REQUIREMENT -> Copy whichever lines of the data hold the word "plasma".

*** EXERCISE INPUT ***

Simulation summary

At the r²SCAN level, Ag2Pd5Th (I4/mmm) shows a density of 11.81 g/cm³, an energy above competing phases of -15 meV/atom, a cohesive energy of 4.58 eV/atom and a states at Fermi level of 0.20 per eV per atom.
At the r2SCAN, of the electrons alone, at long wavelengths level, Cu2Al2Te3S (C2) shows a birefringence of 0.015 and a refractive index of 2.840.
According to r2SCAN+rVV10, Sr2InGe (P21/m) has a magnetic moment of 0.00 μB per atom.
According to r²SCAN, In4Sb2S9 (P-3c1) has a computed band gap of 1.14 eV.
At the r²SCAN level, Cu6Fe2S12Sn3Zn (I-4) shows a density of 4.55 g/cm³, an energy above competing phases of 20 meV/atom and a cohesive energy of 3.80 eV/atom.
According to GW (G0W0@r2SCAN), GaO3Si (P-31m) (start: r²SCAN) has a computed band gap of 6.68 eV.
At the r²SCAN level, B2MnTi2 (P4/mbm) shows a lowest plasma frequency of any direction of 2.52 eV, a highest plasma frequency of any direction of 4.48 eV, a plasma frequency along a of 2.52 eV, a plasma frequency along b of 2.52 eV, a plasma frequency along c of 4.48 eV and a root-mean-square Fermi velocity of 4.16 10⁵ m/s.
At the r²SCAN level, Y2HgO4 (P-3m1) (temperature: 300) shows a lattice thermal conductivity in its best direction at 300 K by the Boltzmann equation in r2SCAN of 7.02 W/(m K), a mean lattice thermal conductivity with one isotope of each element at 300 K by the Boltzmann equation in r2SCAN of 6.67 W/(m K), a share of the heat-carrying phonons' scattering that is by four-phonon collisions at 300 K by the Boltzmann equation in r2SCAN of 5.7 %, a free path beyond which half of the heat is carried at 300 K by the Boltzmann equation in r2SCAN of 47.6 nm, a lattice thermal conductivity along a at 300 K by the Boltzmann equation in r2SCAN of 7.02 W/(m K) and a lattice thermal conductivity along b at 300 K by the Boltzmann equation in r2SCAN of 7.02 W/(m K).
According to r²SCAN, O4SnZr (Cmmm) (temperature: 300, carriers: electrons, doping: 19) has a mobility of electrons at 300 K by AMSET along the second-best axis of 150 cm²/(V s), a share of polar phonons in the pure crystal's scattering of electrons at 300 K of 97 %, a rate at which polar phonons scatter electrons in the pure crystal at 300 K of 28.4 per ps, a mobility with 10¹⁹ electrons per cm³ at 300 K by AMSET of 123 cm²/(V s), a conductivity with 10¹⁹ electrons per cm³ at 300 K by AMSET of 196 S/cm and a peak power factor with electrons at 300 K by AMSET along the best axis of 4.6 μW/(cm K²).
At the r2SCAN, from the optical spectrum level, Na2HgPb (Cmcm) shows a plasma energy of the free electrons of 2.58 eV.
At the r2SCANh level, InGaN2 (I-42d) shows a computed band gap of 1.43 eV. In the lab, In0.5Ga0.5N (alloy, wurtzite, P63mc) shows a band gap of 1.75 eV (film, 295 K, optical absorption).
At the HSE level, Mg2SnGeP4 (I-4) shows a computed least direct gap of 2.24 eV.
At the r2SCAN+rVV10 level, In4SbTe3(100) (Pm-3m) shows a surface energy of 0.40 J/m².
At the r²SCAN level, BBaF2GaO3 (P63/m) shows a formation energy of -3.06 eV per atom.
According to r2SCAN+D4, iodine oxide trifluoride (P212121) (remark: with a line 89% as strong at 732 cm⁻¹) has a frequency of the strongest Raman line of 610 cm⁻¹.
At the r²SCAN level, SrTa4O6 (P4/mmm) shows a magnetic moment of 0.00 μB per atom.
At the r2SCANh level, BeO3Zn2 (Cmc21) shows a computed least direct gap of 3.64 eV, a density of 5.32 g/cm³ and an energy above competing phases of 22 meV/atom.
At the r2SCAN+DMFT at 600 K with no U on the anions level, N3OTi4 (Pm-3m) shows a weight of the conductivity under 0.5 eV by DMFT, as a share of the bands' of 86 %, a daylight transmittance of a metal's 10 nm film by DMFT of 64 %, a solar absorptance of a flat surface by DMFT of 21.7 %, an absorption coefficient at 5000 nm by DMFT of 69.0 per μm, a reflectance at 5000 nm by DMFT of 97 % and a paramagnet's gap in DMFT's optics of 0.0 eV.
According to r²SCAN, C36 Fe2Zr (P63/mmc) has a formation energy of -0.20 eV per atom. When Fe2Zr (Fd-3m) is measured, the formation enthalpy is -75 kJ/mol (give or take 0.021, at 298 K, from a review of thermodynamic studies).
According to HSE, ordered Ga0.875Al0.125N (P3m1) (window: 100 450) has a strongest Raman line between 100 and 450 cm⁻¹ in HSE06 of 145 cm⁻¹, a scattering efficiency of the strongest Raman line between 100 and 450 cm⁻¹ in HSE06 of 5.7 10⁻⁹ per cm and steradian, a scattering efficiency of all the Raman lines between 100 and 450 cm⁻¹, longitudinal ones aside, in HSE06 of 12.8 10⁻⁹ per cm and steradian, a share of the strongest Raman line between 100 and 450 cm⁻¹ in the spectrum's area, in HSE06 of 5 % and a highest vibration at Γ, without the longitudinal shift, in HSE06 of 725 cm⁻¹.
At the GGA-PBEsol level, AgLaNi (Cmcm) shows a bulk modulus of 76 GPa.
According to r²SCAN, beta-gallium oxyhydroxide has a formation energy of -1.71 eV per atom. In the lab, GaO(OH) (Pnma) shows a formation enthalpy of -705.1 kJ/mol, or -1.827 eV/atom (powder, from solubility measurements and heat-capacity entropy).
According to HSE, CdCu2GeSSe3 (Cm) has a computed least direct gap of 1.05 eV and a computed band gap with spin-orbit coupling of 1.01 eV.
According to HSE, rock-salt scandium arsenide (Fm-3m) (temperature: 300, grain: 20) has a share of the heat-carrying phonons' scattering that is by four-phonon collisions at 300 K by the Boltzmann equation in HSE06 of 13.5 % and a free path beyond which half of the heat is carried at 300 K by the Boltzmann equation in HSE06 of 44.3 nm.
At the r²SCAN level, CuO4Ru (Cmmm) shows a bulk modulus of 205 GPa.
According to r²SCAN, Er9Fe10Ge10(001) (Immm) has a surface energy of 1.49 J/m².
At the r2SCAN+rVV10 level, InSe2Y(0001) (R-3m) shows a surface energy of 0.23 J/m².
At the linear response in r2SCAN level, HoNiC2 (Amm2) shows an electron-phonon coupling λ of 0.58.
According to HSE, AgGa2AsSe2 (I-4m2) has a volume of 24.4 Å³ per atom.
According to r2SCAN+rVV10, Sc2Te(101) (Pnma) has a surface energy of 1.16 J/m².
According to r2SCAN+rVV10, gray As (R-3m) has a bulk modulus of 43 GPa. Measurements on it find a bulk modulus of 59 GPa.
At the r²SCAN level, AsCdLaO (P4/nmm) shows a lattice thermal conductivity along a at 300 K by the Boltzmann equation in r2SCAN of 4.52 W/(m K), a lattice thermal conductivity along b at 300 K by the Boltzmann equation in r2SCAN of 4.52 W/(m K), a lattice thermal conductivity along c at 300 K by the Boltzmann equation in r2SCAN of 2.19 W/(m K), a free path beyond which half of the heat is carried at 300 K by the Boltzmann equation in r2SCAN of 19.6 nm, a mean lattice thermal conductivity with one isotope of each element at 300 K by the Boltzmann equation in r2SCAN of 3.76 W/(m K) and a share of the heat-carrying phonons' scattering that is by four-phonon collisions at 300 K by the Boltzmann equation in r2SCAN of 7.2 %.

*** End of EXERCISE INPUT ***

ANSWER TO THIS PROBLEM ->
At the r²SCAN level, B2MnTi2 (P4/mbm) shows a lowest plasma frequency of any direction of 2.52 eV, a highest plasma frequency of any direction of 4.48 eV, a plasma frequency along a of 2.52 eV, a plasma frequency along b of 2.52 eV, a plasma frequency along c of 4.48 eV and a root-mean-square Fermi velocity of 4.16 10⁵ m/s.
At the r2SCAN, from the optical spectrum level, Na2HgPb (Cmcm) shows a plasma energy of the free electrons of 2.58 eV.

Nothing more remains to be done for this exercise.